■ Task instructions ■
Your task is to reproduce exactly the lines from the line with "FeSi-type ruthenium monosilicide" through the end of the records below.

■ Extracted material ■
┌──
DFT results

aluminum chloride, free-standing 2D crystal, under an in-plane biaxial strain of +2% by DFT (PBE) (remark: without LO-TO splitting) → highest zone-center phonon frequency 461 cm-1
zincblende GeSi by r2SCAN meta-GGA (remark: without LO-TO splitting) → highest zone-center phonon frequency 415 cm-1; vs observed: Si0.5Ge0.5 (diamond-type random alloy, Fd-3m): highest zone-centre phonon = 490 cm⁻¹ (film, 300 K, Raman scattering)
IrPtSi2 (Pmn21) by MACE-MPA-0 (machine-learned potential) (remark: without LO-TO splitting) → highest zone-center phonon frequency 407 cm-1
CoFe2Ni (Pmm2) by EAM (force field) (remark: without LO-TO splitting) → highest zone-center phonon frequency 297 cm-1
CaF2-type cobalt disilicide by r2SCAN meta-GGA (remark: without LO-TO splitting) → highest zone-center phonon frequency 348 cm-1
FeSi-type ruthenium monosilicide by SevenNet-0 (machine-learned potential) (remark: without LO-TO splitting) → highest zone-center phonon frequency 304 cm-1
orthorhombic magnesium silicon nitride (Pna21) by DFT (PBEsol) (remark: without LO-TO splitting) → highest zone-center phonon frequency 947 cm-1; vs observed: highest zone-centre phonon = 1026 cm⁻¹ (wurtzite-derived orthorhombic, powder, Raman)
└──
■ Result for this task ■
FeSi-type ruthenium monosilicide by SevenNet-0 (machine-learned potential) (remark: without LO-TO splitting) → highest zone-center phonon frequency 304 cm-1
orthorhombic magnesium silicon nitride (Pna21) by DFT (PBEsol) (remark: without LO-TO splitting) → highest zone-center phonon frequency 947 cm-1; vs observed: highest zone-centre phonon = 1026 cm⁻¹ (wurtzite-derived orthorhombic, powder, Raman)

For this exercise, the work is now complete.